Proper mlflow run logging with SparkTrials and Hyp...

rtreves · ‎02-10-2025

Hello!

I'm attempting to run a hyperparameter search using hyperopt and SparkTrials(), and log the resulting runs to an existing experiment (experiment A). I can see on this page that databricks suggests wrapping the `fmin()` call within a `mlflow.start_run()` statement, so I wrote this code in a notebook, which by default is associated with its own experiment (experiment B):

with mlflow.start_run(experiment_id=experiment_A):
    trials = SparkTrials()
    fmin(objective_fn,
        trials=trials,
        **other_params)

However, the result I get is a single parent run logged in experiment_A with all its child runs logged in experiment_B. This is obviously not desirable. Is there any way I can get both the parent and child runs from the trials logged in experiment A (i.e., not the experiment associated with the notebook being run)?

mark_ott · ‎11-06-2025

Both the parent and child runs of a Hyperopt sweep in Databricks are, by default, influenced by the experiment associated with the notebook context rather than the explicit experiment passed to mlflow.start_run(). As you noticed, child runs remain in the notebook’s experiment (experiment B), even when a parent run is created in your chosen experiment (experiment A) .

Why This Happens

The experiment_id you provide to mlflow.start_run() sets the parent run's experiment location.
However, with SparkTrials() (which parallelizes runs across separate Spark workers), each child run launched by workers uses their local notebook context, defaulting to that experiment's setting—typically experiment B.

Workarounds and Solutions

1. Set the Experiment Globally Before Running

You must call mlflow.set_experiment() (or mlflow.set_experiment_by_name()) BEFORE invoking fmin(). This changes the default experiment for the entire context, ensuring both parent and child runs go to the same experiment:

python

mlflow.set_experiment("/Users/your-user/experiment_A_name")
with mlflow.start_run():
    trials = SparkTrials()
    fmin(objective_fn, trials=trials, **other_params)

Do not use the experiment_id argument in start_run() if also using set_experiment(); set_experiment takes precedence for all subsequent runs until you change it again .

2. If Using Experiment ID Explicitly

If you want to use IDs:

python

mlflow.set_experiment(experiment_id=experiment_A_id)
with mlflow.start_run():
    # as above

The key is to invoke set_experiment() before your fmin() call—not just within the start_run() context—so the worker processes pick up the correct experiment.

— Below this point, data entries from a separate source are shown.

Relaxed surfaces of HfZr3O8 (P-4m2)

Miller indices refer to the conventional cell with roughly a = 4.0 Å, c = 10.7 Å. A slab's termination, or an adsorbate's site, needn't be the most stable one. Unless it was free, the lattice is the bulk crystal's, which may come from another functional.

A (101) slab (2 Hf, 16 O and 6 Zr atoms), relaxed in r2SCAN with the first 12 atoms held:
24
Lattice="4.0081 0 0 0 11.3885 0 0 0 21.2119" pbc="T T F"
O 0 0.58 9.007
O 2.004 6.301 9.017
Zr 2.004 1.07 9.191
Zr 0 6.792 9.202
O 2.004 3.088 9.95
O 0 8.81 9.96
O 2.004 0.856 11.252
O 0 6.577 11.262
Zr 2.004 2.873 12.01
Hf 0 8.567 12.01
O 0 3.363 12.195
O 2.004 9.03 12.184
O 2.004 2.335 7.572
O 0 8.047 7.583
O 0 4.762 8.233
O 2.004 10.429 8.245
Zr 2.004 4.141 8.29
Hf 0 9.839 8.315
Zr 0 5.526 12.929
Zr 2.004 11.191 12.907
O 2.004 4.896 12.987
O 0 10.559 12.956
O 2.004 1.6 13.634
O 0 7.325 13.642

A (101) slab (2 Hf, 16 O and 6 Zr atoms), relaxed in r2SCAN with the first 12 atoms held:
24
Lattice="4.0081 0 0 0 11.3885 0 0 0 21.2119" pbc="T T F"
O 2.004 2.335 6.322
O 0 8.047 6.333
Zr 2.004 4.141 7.04
O 0 4.762 6.983
O 2.004 10.429 6.995
Hf 0 9.839 7.065
O 0 0.58 7.757
O 2.004 6.301 7.767
Zr 2.004 1.07 7.941
Zr 0 6.792 7.952
O 2.004 3.088 8.7
O 0 8.81 8.71
O 2.004 0.845 10.015
O 0 6.576 10.031
Zr 2.004 2.9 10.89
O 0 3.449 10.926
Hf 0 8.591 10.882
O 2.004 9.11 10.917
Zr 0 5.537 11.682
Zr 2.004 11.199 11.656
O 2.004 4.904 11.835
O 0 10.568 11.802
O 2.004 1.625 12.431
O 0 7.349 12.444

A (101) slab (2 Hf, 16 O and 6 Zr atoms), relaxed in r2SCAN with the first 12 atoms held:
24
Lattice="4.0081 0 0 0 11.3885 0 0 0 21.2119" pbc="T T F"
O 2.004 1.6 6.328
O 0 7.325 6.32
O 2.004 4.896 6.975
Zr 0 5.526 7.033
O 0 10.559 7.006
Zr 2.004 11.191 7.055
O 0 3.363 7.767
O 2.004 9.03 7.778
Zr 2.004 2.873 7.952
Hf 0 8.567 7.952
O 2.004 0.856 8.71
O 0 6.577 8.7
O 2.004 3.106 10.028
O 0 8.827 10.004
O 0 0.511 10.947
Zr 2.004 1.06 10.9
O 2.004 6.21 10.92
Zr 0 6.763 10.89
Hf 0 9.836 11.641
Zr 2.004 4.14 11.676
O 0 4.762 11.838
O 2.004 10.424 11.803
O 2.004 2.32 12.446
O 0 8.032 12.423

A (101) slab with F added as an adsorbate (1 F, 4 Hf, 32 O and 12 Zr atoms, net moment 1 μB), relaxed in r2SCAN with the first 24 atoms held:
49
Lattice="8.0162 0 0 0 11.3885 0 0 0 21.2119" pbc="T T F"
O 2.004 1.6 6.328
O 6.012 1.6 6.328
O 0 7.325 6.32
O 4.008 7.325 6.32
O 2.004 4.896 6.975
O 6.012 4.896 6.975
Zr 0 5.526 7.033
Zr 4.008 5.526 7.033
O 0 10.559 7.006
O 4.008 10.559 7.006
Zr 2.004 11.191 7.055
Zr 6.012 11.191 7.055
O 0 3.363 7.767
O 4.008 3.363 7.767
O 2.004 9.03 7.778
O 6.012 9.03 7.778
Zr 2.004 2.873 7.952
Zr 6.012 2.873 7.952
Hf 0 8.567 7.952
Hf 4.008 8.567 7.952
O 2.004 0.856 8.71
O 6.012 0.856 8.71
O 0 6.577 8.7
O 4.008 6.577 8.7
O 2.006 3.13 10.021
O 6.015 3.132 10.021
O 4.007 8.819 9.985
O -0.001 8.764 10.136
Zr 0.002 6.661 10.762
O 0.003 0.542 10.949
O 4.01 0.544 10.881
Zr 2.024 1.071 10.886
Zr 5.996 1.071 10.886
O 2.013 6.173 10.865
O 6.006 6.176 10.869
Zr 4.009 6.765 10.888
Hf 4.01 9.852 11.613
Zr 2.021 4.134 11.695
Zr 5.999 4.134 11.695
O 2.049 10.475 11.734
O 5.971 10.47 11.726
O 0.002 4.763 11.842
O 4.01 4.776 11.871
Hf 0.004 10.053 11.898
O 0.012 8.023 12.271
O 2.036 2.322 12.441
O 5.984 2.322 12.441
O 4.01 8.041 12.4
F 8.008 10.403 13.774

A (101) slab with F added as an adsorbate (1 F, 4 Hf, 32 O and 12 Zr atoms, net moment 1 μB), relaxed in r2SCAN with the first 24 atoms held:
49
Lattice="8.0162 0 0 0 11.3885 0 0 0 21.2119" pbc="T T F"
O 2.004 2.335 6.322
O 6.012 2.335 6.322
O 0 8.047 6.333
O 4.008 8.047 6.333
Zr 2.004 4.141 7.04
Zr 6.012 4.141 7.04
O 0 4.762 6.983
O 4.008 4.762 6.983
O 2.004 10.429 6.995
O 6.012 10.429 6.995
Hf 0 9.839 7.065
Hf 4.008 9.839 7.065
O 0 0.58 7.757
O 4.008 0.58 7.757
O 2.004 6.301 7.767
O 6.012 6.301 7.767
Zr 2.004 1.07 7.941
Zr 6.012 1.07 7.941
Zr 0 6.792 7.952
Zr 4.008 6.792 7.952
O 2.004 3.088 8.7
O 6.012 3.088 8.7
O 0 8.81 8.71
O 4.008 8.81 8.71
O 2.005 0.854 9.996
O 0 6.55 10.025
O 4.01 6.55 10.025
O 6.013 0.906 10.15
Zr 6.012 3.006 10.764
Zr 2.005 2.901 10.887
O 0.009 3.489 10.874
O 3.999 3.489 10.873
Hf 0.02 8.579 10.866
Hf 3.986 8.579 10.867
O 2.004 9.067 10.864
O 6.011 9.08 10.932
Zr 2.004 11.187 11.631
Zr 0.017 5.545 11.706
Zr 3.994 5.544 11.706
O 0.042 10.527 11.72
O 3.964 10.527 11.722
O 6.014 4.909 11.845
O 2.005 4.892 11.873
Zr 6.01 10.974 11.909
O 6.01 1.64 12.273
O 2.004 1.618 12.409
O 0.031 7.35 12.44
O 3.979 7.349 12.441
F 6.015 10.678 13.801

A (101) slab with F added as an adsorbate (1 F, 4 Hf, 32 O and 12 Zr atoms, net moment 1 μB), relaxed in r2SCAN with the first 24 atoms held:
49
Lattice="8.0162 0 0 0 11.3885 0 0 0 21.2119" pbc="T T F"
O 2.004 1.6 6.328
O 6.012 1.6 6.328
O 0 7.325 6.32
O 4.008 7.325 6.32
O 2.004 4.896 6.975
O 6.012 4.896 6.975
Zr 0 5.526 7.033
Zr 4.008 5.526 7.033
O 0 10.559 7.006
O 4.008 10.559 7.006
Zr 2.004 11.191 7.055
Zr 6.012 11.191 7.055
O 0 3.363 7.767
O 4.008 3.363 7.767
O 2.004 9.03 7.778
O 6.012 9.03 7.778
Zr 2.004 2.873 7.952
Zr 6.012 2.873 7.952
Hf 0 8.567 7.952
Hf 4.008 8.567 7.952
O 2.004 0.856 8.71
O 6.012 0.856 8.71
O 0 6.577 8.7
O 4.008 6.577 8.7
O 6.012 3.096 10.008
O 8.014 8.85 9.998
O 4.012 8.85 9.998
O 2.006 3.043 10.164
Zr 2.004 0.956 10.774
O 4.016 0.475 10.896
O 8.008 0.473 10.894
Zr 6.013 1.061 10.897
O 2.005 6.236 10.94
O 6.013 6.247 10.862
Zr 4.03 6.774 10.879
Zr 7.997 6.774 10.879
Zr 6.013 4.153 11.651
Hf 4.023 9.83 11.659
Hf 8.001 9.83 11.658
O 4.055 4.805 11.76
O 7.971 4.805 11.758
O 2.004 10.419 11.812
O 6.013 10.434 11.836
Zr 2.005 4.36 11.934
O 1.997 2.307 12.296
O 6.014 2.326 12.423
O 4.036 8.031 12.42
O 7.989 8.03 12.42
F 2.002 4.658 13.827

A (101) slab with F added as an adsorbate (1 F, 4 Hf, 32 O and 12 Zr atoms, net moment 1 μB), relaxed in r2SCAN with the first 24 atoms held:
49
Lattice="8.0162 0 0 0 11.3885 0 0 0 21.2119" pbc="T T F"
O 2.004 1.6 6.328
O 6.012 1.6 6.328
O 0 7.325 6.32
O 4.008 7.325 6.32
O 2.004 4.896 6.975
O 6.012 4.896 6.975
Zr 0 5.526 7.033
Zr 4.008 5.526 7.033
O 0 10.559 7.006
O 4.008 10.559 7.006
Zr 2.004 11.191 7.055
Zr 6.012 11.191 7.055
O 0 3.363 7.767
O 4.008 3.363 7.767
O 2.004 9.03 7.778
O 6.012 9.03 7.778
Zr 2.004 2.873 7.952
Zr 6.012 2.873 7.952
Hf 0 8.567 7.952
Hf 4.008 8.567 7.952
O 2.004 0.856 8.71
O 6.012 0.856 8.71
O 0 6.577 8.7
O 4.008 6.577 8.7
O 2.192 3.068 10.017
O 5.824 3.069 10.017
O 0 8.811 10.008
O 4.008 8.826 10.012
O 0 4.494 10.693
O 0 0.515 10.902
Zr 2.007 1.069 10.893
Zr 6.009 1.07 10.893
Zr 0 6.814 10.871
Zr 4.008 6.774 10.926
O 4.008 0.522 10.987
O 1.989 6.259 11.067
O 6.027 6.259 11.069
Zr 1.985 4.141 11.636
Zr 6.03 4.141 11.635
Hf 4.008 9.846 11.649
Hf 0 9.857 11.645
O 4.008 4.717 11.75
O 2.004 10.434 11.803
O 6.013 10.434 11.803
O 1.895 2.348 12.431
O 6.123 2.349 12.431
O 4.008 8.047 12.441
O 0.001 8.072 12.426
F 0.005 4.929 12.723

A (101) slab with F added as an adsorbate (1 F, 4 Hf, 32 O and 12 Zr atoms, net moment 1 μB), relaxed in r2SCAN with the first 24 atoms held:
49
Lattice="8.0162 0 0 0 11.3885 0 0 0 21.2119" pbc="T T F"
O 2.004 2.335 6.322
O 6.012 2.335 6.322
O 0 8.047 6.333
O 4.008 8.047 6.333
Zr 2.004 4.141 7.04
Zr 6.012 4.141 7.04
O 0 4.762 6.983
O 4.008 4.762 6.983
O 2.004 10.429 6.995
O 6.012 10.429 6.995
Hf 0 9.839 7.065
Hf 4.008 9.839 7.065
O 0 0.58 7.757
O 4.008 0.58 7.757
O 2.004 6.301 7.767
O 6.012 6.301 7.767
Zr 2.004 1.07 7.941
Zr 6.012 1.07 7.941
Zr 0 6.792 7.952
Zr 4.008 6.792 7.952
O 2.004 3.088 8.7
O 6.012 3.088 8.7
O 0 8.81 8.71
O 4.008 8.81 8.71
O 2.189 0.879 10.006
O 5.829 0.878 10.006
O 0 6.596 10.034
O 4.008 6.582 10.039
O 0.001 10.827 10.695
Zr 2.007 2.894 10.88
Zr 6.01 2.894 10.88
O 0 3.448 10.879
Hf 0.001 8.548 10.862
Hf 4.008 8.585 10.916
O 4.008 3.444 10.954
O 1.991 9.072 11.05
O 6.027 9.072 11.049
Zr 1.989 11.201 11.626
Zr 6.028 11.2 11.626
Zr 0 5.519 11.692
Zr 4.008 5.531 11.69
O 4.009 10.612 11.734
O 2.004 4.896 11.836
O 6.012 4.896 11.836
O 1.901 1.605 12.417
O 6.115 1.605 12.418
O 0 7.309 12.447
O 4.009 7.336 12.461
F 0.003 10.416 12.724

A (101) slab (4 Hf, 32 O and 12 Zr atoms), relaxed in HSE06+D4 with the first 24 atoms held:
48
Lattice="8.0162 0 0 0 11.3885 0 0 0 21.2119" pbc="T T F"
O 2.004 1.6 6.328
O 6.012 1.6 6.328
O 0 7.325 6.32
O 4.008 7.325 6.32
O 2.004 4.896 6.975
O 6.012 4.896 6.975
Zr 0 5.526 7.033
Zr 4.008 5.526 7.033
O 0 10.559 7.006
O 4.008 10.559 7.006
Zr 2.004 11.191 7.055
Zr 6.012 11.191 7.055
O 0 3.363 7.767
O 4.008 3.363 7.767
O 2.004 9.03 7.778
O 6.012 9.03 7.778
Zr 2.004 2.873 7.952
Zr 6.012 2.873 7.952
Hf 0 8.567 7.952
Hf 4.008 8.567 7.952
O 2.004 0.856 8.71
O 6.012 0.856 8.71
O 0 6.577 8.7
O 4.008 6.577 8.7
O 2.004 3.104 10.004
O 6.012 3.104 10.004
O 0 8.823 9.992
O 4.008 8.823 9.992
O 0 0.524 10.937
O 4.008 0.524 10.937
Zr 2.004 1.07 10.882
Zr 6.012 1.07 10.882
O 2.004 6.222 10.917
O 6.012 6.222 10.917
Zr 0 6.771 10.876
Zr 4.008 6.771 10.876
Zr 2.004 4.152 11.63
Zr 6.012 4.152 11.63
Hf 0 9.848 11.616
Hf 4.008 9.848 11.616
O 0 4.764 11.775
O 4.008 4.764 11.775
O 2.004 10.44 11.764
O 6.012 10.44 11.764
O 2.004 2.345 12.404
O 6.012 2.345 12.404
O 0 8.044 12.394
O 4.008 8.044 12.394

A (101) slab with F added as an adsorbate (1 F, 4 Hf, 32 O and 12 Zr atoms, net moment 1 μB), relaxed in HSE06+D4 with the first 24 atoms held:
49
Lattice="8.0162 0 0 0 11.3885 0 0 0 21.2119" pbc="T T F"
O 2.004 1.6 6.328
O 6.012 1.6 6.328
O 0 7.325 6.32
O 4.008 7.325 6.32
O 2.004 4.896 6.975
O 6.012 4.896 6.975
Zr 0 5.526 7.033
Zr 4.008 5.526 7.033
O 0 10.559 7.006
O 4.008 10.559 7.006
Zr 2.004 11.191 7.055
Zr 6.012 11.191 7.055
O 0 3.363 7.767
O 4.008 3.363 7.767
O 2.004 9.03 7.778
O 6.012 9.03 7.778
Zr 2.004 2.873 7.952
Zr 6.012 2.873 7.952
Hf 0 8.567 7.952
Hf 4.008 8.567 7.952
O 2.004 0.856 8.71
O 6.012 0.856 8.71
O 0 6.577 8.7
O 4.008 6.577 8.7
O 2.008 3.128 9.997
O 6.009 3.128 9.997
O 4.008 8.814 9.973
O 8.014 8.742 10.139
Zr 0.001 6.655 10.743
O 0 0.559 10.934
O 4.009 0.561 10.878
Zr 2.026 1.078 10.867
Zr 5.992 1.078 10.866
O 2.011 6.181 10.86
O 6.006 6.183 10.863
Zr 4.009 6.769 10.871
Hf 4.009 9.863 11.585
Zr 2.021 4.139 11.652
Zr 5.996 4.139 11.652
O 2.046 10.484 11.678
O 5.971 10.483 11.675
O 0 4.753 11.78
O 4.009 4.777 11.812
Hf 0.001 10.063 11.844
O 0.009 8.022 12.253
O 2.035 2.343 12.401
O 5.981 2.343 12.401
O 4.009 8.051 12.367
F 8.013 10.387 13.728

A (101) slab with F added as an adsorbate (1 F, 4 Hf, 32 O and 12 Zr atoms, net moment 1 μB), relaxed in HSE06+D4 with the first 24 atoms held:
49
Lattice="8.0162 0 0 0 11.3885 0 0 0 21.2119" pbc="T T F"
O 2.004 1.6 6.328
O 6.012 1.6 6.328
O 0 7.325 6.32
O 4.008 7.325 6.32
O 2.004 4.896 6.975
O 6.012 4.896 6.975
Zr 0 5.526 7.033
Zr 4.008 5.526 7.033
O 0 10.559 7.006
O 4.008 10.559 7.006
Zr 2.004 11.191 7.055
Zr 6.012 11.191 7.055
O 0 3.363 7.767
O 4.008 3.363 7.767
O 2.004 9.03 7.778
O 6.012 9.03 7.778
Zr 2.004 2.873 7.952
Zr 6.012 2.873 7.952
Hf 0 8.567 7.952
Hf 4.008 8.567 7.952
O 2.004 0.856 8.71
O 6.012 0.856 8.71
O 0 6.577 8.7
O 4.008 6.577 8.7
O 6.011 3.093 9.984
O 4.012 8.845 9.987
O 8.011 8.845 9.987
O 2.002 3.026 10.148
Zr 2.004 0.955 10.752
O 4.015 0.484 10.886
O 8.01 0.484 10.887
Zr 6.012 1.067 10.879
O 2.004 6.253 10.923
O 6.012 6.259 10.857
Zr 4.031 6.782 10.86
Zr 7.992 6.782 10.86
Zr 6.012 4.163 11.602
Hf 4.024 9.837 11.636
Hf 8 9.837 11.636
O 4.052 4.806 11.687
O 7.972 4.806 11.686
O 2.004 10.425 11.77
O 6.012 10.449 11.798
Zr 2.004 4.375 11.86
O 2.011 2.318 12.266
O 6.012 2.35 12.38
O 4.038 8.039 12.391
O 7.986 8.039 12.391
F 2.002 4.668 13.746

3. Manual Consolidation (Not Preferred)

If the above isn’t possible due to distributed nuances or codebase constraints, you can:

Use MLflow APIs to move/copy runs between experiments after the fact. This is more work and not recommended unless necessary .

Important Tips

Always set the experiment at the notebook (or job) level before starting your trials.
The parent run’s context does not “trickle down” to the child runs automatically with SparkTrials.
If using Databricks jobs, ensure the MLflow experiment context is set at the job level, too.

Summary:
To log all runs to experiment A, call mlflow.set_experiment() for experiment A at the start of your notebook or script, before any runs are started or before calling fmin(). Do not rely on the parent run context alone to set experiment affiliation for children when using SparkTrials .